In the mailing-list message on Pike string types, what is the highest character value beyond which the Unicode Consortium is said to have declared it will never define any characters?

• **TEXT EXCERPT**
◇ ◇ ◇ ◇

On Thu, Nov 24, 2016 at 12:20 AM, Marcus Comstedt (ACROSS) (Hail Ilpalazzo!) @ Pike (-) developers forum 10353@lyskom.lysator.liu.se wrote:
\U12345678 possibly should be an error, as it's not valid Unicode.
It's valid Pike. Pike supports the full ISO/IEC 10646 31-bit range, plus an equally large negative range.
so you could use string(32bit) for those sorts of non-textual strings.
Not string(31bit)?
My statement about Unicode text specifically excludes anything that isn't valid according to the Unicode standard.
Which makes it even worse since the set of valid characters change with each release of the Unicode standard...
AIUI the Unicode Consortium has declared that they will never define any characters beyond 0x10FFFF, as that would destroy UTF-16 as a valid encoding. And you're right that "valid according to the Unicode standard" is a bit too restrictive, but certainly "valid within the declaration of character range" should be safe.
What type would "Foo" have? How would you specify a UTF-8 encoded literal?
Now, these are questions that can't truly be answered with the current system. I would like the former to be string(7bit),
Then you are contradicting yourself, since you claimed that Unicode text would _always_ be referred to as string(21bit), and "Foo" is definitely Unicode text (both 'F' and 'o' have been part of the Unicode standard since the first version).
string(7bit) would be implicitly upcastable to string(21bit), since ASCII text can be represented validly as either bytes (with the top bit clear) or as Unicode codepoint sequences.
and the latter would be either string(7bit) or string(8bit) depending on whether there are non-ASCII characters in it.
But how would the compiler know that the characters are UTF-8 encoded, so that it does not assign a type of string(21bit) instead?
Right, and that's something that can't be done in the current standard. Hence this entire proposal has to wait until some major changes can be done.
In Python, it's done with a prefix - u"asdf" is a Unicode string, and b"asdf" is a byte string. It would need to be something similarly syntactic, once the two become actually different types. For today's Pikes, though, that's not possible, so the safest way is to simply keep track of it in the programmer's mind, without language support.
ChrisA

◇ ◇ ◇ ◇

• **DATA EXTRACTS**
First-principles data

Crystal & Case & Functional & Bader charge on Li [e] & Δz of the Li atom (positive outward) [Å] & Smallest bond length linking the lithium atom to the surface [Å] & Number of bonds anchoring the lithium atom to the surface that remain \\
\hline
LiF(100) surface & top Li atom (originally bonded to 5 F) carrying 1 Cl (the surface has 1 F fewer), 1.18 nm² supercell & r2SCAN+rVV10 & 0.91 & 0.09 & 1.88 & 4 \\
GaTe, two-dimensional crystal by hybrid DFT (HSE06) -> E_vac − E_VBM 5.74 eV
InSe, sheet, -0.75% biaxial strain in its plane by DFT (LDA) -> E_vac − E_VBM 6.10 eV
WMoS4, sheet by DFT (PBEsol) -> E_vac − E_VBM 5.89 eV
P, two-dimensional crystal by DFT (r2SCAN) -> E_vac − E_VBM 5.21 eV
GeBi2Te4, two-dimensional crystal, uniaxial strain of -1% in the sheet plane, transverse to the shortest primitive vector by DFT (PBE) (remark: doubtful) -> E_vac − E_VBM 4.60 eV
SbInSe2Te, two-dimensional crystal by HSE06@PBE (remark: doubtful) -> E_vac − E_VBM 5.36 eV
CdI2, sheet, +1% biaxial strain in its plane by PW91 -> E_vac − E_VBM 6.51 eV
InGaSSe, two-dimensional crystal by DFT (r2SCAN) (remark: doubtful) -> E_vac − E_VBM 6.16 eV
WTe2, two-dimensional crystal, both in-plane lattice constants changed by +3% by SCAN -> E_vac − E_VBM 4.95 eV
HfSTe, sheet, +1.2% biaxial strain in its plane by DFT (PBE) (remark: doubtful) -> E_vac − E_VBM 4.74 eV
SnSSe, two-dimensional crystal by DFT (r2SCAN) (remark: doubtful) -> E_vac − E_VBM 6.71 eV
TiSn2S6, two-dimensional crystal by revTPSS -> E_vac − E_VBM 6.52 eV
In2TeSe, two-dimensional crystal, uniaxial strain of +2% in the sheet plane, transverse to the shortest primitive vector by DFT (PBEsol) (remark: doubtful) -> E_vac − E_VBM 5.32 eV
Bi3AsSeSTe4, two-dimensional crystal by PBE+D3 (remark: doubtful) -> E_vac − E_VBM 5.23 eV
CaSnF2I2, two-dimensional crystal by DFT (PBEsol) (remark: doubtful) -> E_vac − E_VBM 5.90 eV
CdMnCl4, two-dimensional crystal, both in-plane lattice constants changed by +2.4% by DFT (r2SCAN) -> E_vac − E_VBM 6.98 eV
FeGaO2I2, two-dimensional crystal by DFT (PBEsol) (remark: doubtful) -> E_vac − E_VBM 5.29 eV
CeOS, two-dimensional crystal by DFT (PBEsol) (remark: doubtful: the smearing may have much effect on the result) -> E_vac − E_VBM 6.10 eV
Sb2Se2Te, two-dimensional crystal, both in-plane lattice constants changed by -0.8% by HSE06@PBE (remark: doubtful) -> E_vac − E_VBM 5.38 eV
Bi2SeTe2, two-dimensional crystal by hybrid DFT (HSE06) -> E_vac − E_VBM 5.87 eV
Bi2Sb4Te9, two-dimensional crystal by HSEsol -> E_vac − E_VBM 5.35 eV
PbSe, two-dimensional crystal, uniaxial strain of +1% in the sheet plane, transverse to the shortest primitive vector by DFT (LDA) -> E_vac − E_VBM 4.59 eV
BiSbS3, two-dimensional crystal, both in-plane lattice constants changed by +0.8% by DFT (PBE) (remark: doubtful) -> E_vac − E_VBM 6.22 eV
WSe2, two-dimensional crystal by DFT (r2SCAN) -> E_vac − E_VBM 5.34 eV
Ge2SSe, two-dimensional crystal by hybrid DFT (HSE06) -> E_vac − E_VBM 4.45 eV
SnO, two-dimensional crystal by DFT (PBE) -> E_vac − E_VBM 5.06 eV
Ga3SbTe6, sheet by hybrid DFT (HSE06) (remark: doubtful) -> E_vac − E_VBM 5.11 eV
SnBiInSe4, sheet by HSE03 (remark: doubtful) -> E_vac − E_VBM 5.97 eV
In2SeS, two-dimensional crystal by HSE06@PBE (remark: doubtful) -> E_vac − E_VBM 6.78 eV
Bi2S3, two-dimensional crystal by vdW-DF -> E_vac − E_VBM 6.64 eV
TlGaSSe, two-dimensional crystal by revPBE (remark: doubtful) -> E_vac − E_VBM 5.34 eV
In6TeS2Se3, sheet, +1.2% biaxial strain in its plane by HSE06@PBE (remark: doubtful) -> E_vac − E_VBM 6.27 eV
DFT results

MgCdZn4S6 (space group P3m1), neutral Mg-on-Zn antisite (site 3 of 4), 36-atom cell, from the pure elements; r²SCAN; formation energy -1.33 eV
MgLa₂Ni₄Ge₃ (space group P4̄m2), neutral missing La atom (v_La), pure-element reservoirs, 30-atom supercell; PBEsol; formation energy 4.25 eV
BaZrIr (space group P4/nmm), neutral Ba vacancy, 24-atom cell, from the pure elements; PET-OMAD-S (machine-learned potential); formation energy 1.62 eV
Heusler HfCo₂Ga, neutral Co on the Hf site (Co_Hf), pure-element reservoirs, 32-atom supercell; r²SCAN+rVV10; formation energy 1.62 eV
- Co2 O8 Sr1 V2 (R-3): r2SCAN net spin moment 0.0 μB per atom
- In4Se (P-421c): PBE (remark: doubtful: it includes the strain energy of another functional's geometry) heat of formation -0.1 eV/atom
- Sr2ZrPbO6 (P4/mmm), on the lattice of Ba2ZrPbO6: PBEsol mean nearest-neighbour distance 2.274 Å, mean distance between the strontium site and the 12 closest atoms 2.994 Å
- Se3 W1 (P4/ncc): rev-vdW-DF2 atomic volume 30 Å³ per atom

Calculated properties

r2SCAN predicts that an ordered substitutional alloy with C occupying 1/16 of the Si sites in silicon (Fd-3m) (neutral Si15C cell of symmetry F-43m, in shear on (111) along [11-2], other stresses relaxed) has an interatomic distance of the Si-Si neighbours stretched most by the load at 0% strain in shear of 2.383 Å, an interatomic distance of the Si-Si neighbours stretched most by the load at 1.4% strain in shear of 2.386 Å, an interatomic distance of the Si-Si neighbours stretched most by the load at 3.5% strain in shear of 2.391 Å, an interatomic distance of the Si-Si neighbours stretched most by the load at 7% strain in shear of 2.401 Å, an interatomic distance of the Si-Si neighbours stretched most by the load at 10.5% strain in shear of 2.414 Å and an interatomic distance of the Si-Si neighbours stretched most by the load at 14% strain in shear of 2.429 Å.
r2SCAN gives molybdenum disilicide (I4/mmm) (C11b structure, under a constant hydrostatic pressure of 8 GPa, in tension along [100], other stresses relaxed, stress and strain counted from the hydrostatic state) (remark: past the first instability in r2SCAN) a length of the most stretched Si–Si bond at 15% tensile strain of 2.710 Å, a length of the most stretched Si–Si bond at 16% tensile strain of 2.718 Å, a length of the most stretched Si–Si bond at 17.5% tensile strain of 2.730 Å and a length of the most stretched Si–Si bond at 20% tensile strain of 2.745 Å.
r2SCAN predicts that cobalt disilicide (Fm-3m) (fluorite-type structure, in compression along [110], other stresses relaxed) (remark: past the first instability in r2SCAN) has a d(Si–Si) of the most stretched bond at a compressive strain of 14% of 3.244 Å, a d(Si–Si) of the most stretched bond at a compressive strain of 16% of 3.302 Å, a d(Si–Si) of the most stretched bond at a compressive strain of 18% of 3.365 Å, a d(Si–Si) of the most stretched bond at a compressive strain of 20% of 3.418 Å, a d(Si–Si) of the most stretched bond at a compressive strain of 21% of 3.448 Å and a d(Si–Si) of the most stretched bond at a compressive strain of 22% of 3.480 Å.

Calculated properties

We ran r2SCAN on Ac2BeO4 (P2_1/c) and found that its formation energy is -3.42 eV/atom.
We ran revTPSS on BaOs2As2 (I4/mmm) and found that its formation energy is -0.35 eV/atom.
PBEsol gives monoclinic Ge1 O16 Si6 Sn1 in #5 ((010)-plane biaxial strain: -2%) an electron effective mass of 0.75 m_e.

Calculated properties

We ran DFT-r2SCAN on Ac3SiS2 in Pmma, #51 and found that its shear modulus is 37 GPa and its Young's modulus is 93 GPa.
We ran DFT-r2SCAN on CaPoO3 in Pnma and found that its shear modulus is 40 GPa and its Young's modulus is 102 GPa.
When Mg2Cu in Fddd, #70 is calculated with DFT-r2SCAN, the shear modulus is 33 GPa and the Young's modulus is 83 GPa.
We ran DFT-r2SCAN on Hf9ZrInGa3C6Sb in P3m1, #156 and found that its shear modulus is 87 GPa and its Young's modulus is 217 GPa.
When Mg5PtV12O36 in P-1, #2 is calculated with DFT-r2SCAN, the shear modulus is 36 GPa and the Young's modulus is 90 GPa.
When Ru2HfGe in Fm-3m, #225 is calculated with DFT-r2SCAN, the shear modulus is 113 GPa and the Young's modulus is 291 GPa.
When CsNb16Si4Te8Se8 in P4/m is calculated with r²SCAN+rVV10, the shear modulus is 18 GPa and the Young's modulus is 45 GPa.
When Li3CuGa4Si8O24 in P1, #1 is calculated with DFT-r2SCAN, the shear modulus is 69 GPa and the Young's modulus is 172 GPa.
We ran DFT-r2SCAN on ScHfTi2N4 in C2/m, #12 and found that its shear modulus is 187 GPa and its Young's modulus is 453 GPa.
We ran DFT-r2SCAN on KTaN2 in R3 and found that its shear modulus is 21 GPa and its Young's modulus is 51 GPa.
When LaPrSn6 in P4/mmm, #123 is calculated with DFT-r2SCAN, the shear modulus is 25 GPa and the Young's modulus is 66 GPa.
When AgAuSc2O4 in Pbcm is calculated with r²SCAN+rVV10, the shear modulus is 43 GPa and the Young's modulus is 116 GPa.
We ran r²SCAN+rVV10 on HfWMoC2N2H2 in P3m1, #156 and found that its shear modulus is 100 GPa and its Young's modulus is 242 GPa.
We ran DFT-r2SCAN on Hf2As in Pnnm, #58 and found that its shear modulus is 75 GPa and its Young's modulus is 193 GPa.
When Cs8Ta5V3N16 in P-43m, #215 is calculated with DFT-r2SCAN, the shear modulus is 41 GPa and the Young's modulus is 108 GPa.
We ran DFT-r2SCAN on Nb4CN4 in I4/m, #87 and found that its shear modulus is 152 GPa and its Young's modulus is 382 GPa.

Calculated properties

compound; symmetry; system; functional; mean C–C distance (defect C to 3 neighbours) [angstrom]; length of the defect's F-Si bond [angstrom]
4H-silicon carbide; P63mc; C–F defect pair (CSi–FC), 4H polytype, charge 0, Cs symmetry; PBEsol at r2SCAN's lattice; 1.556; 1.644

◇ ◇ ◇ ◇

• **FINISHED TASK**
0x10FFFF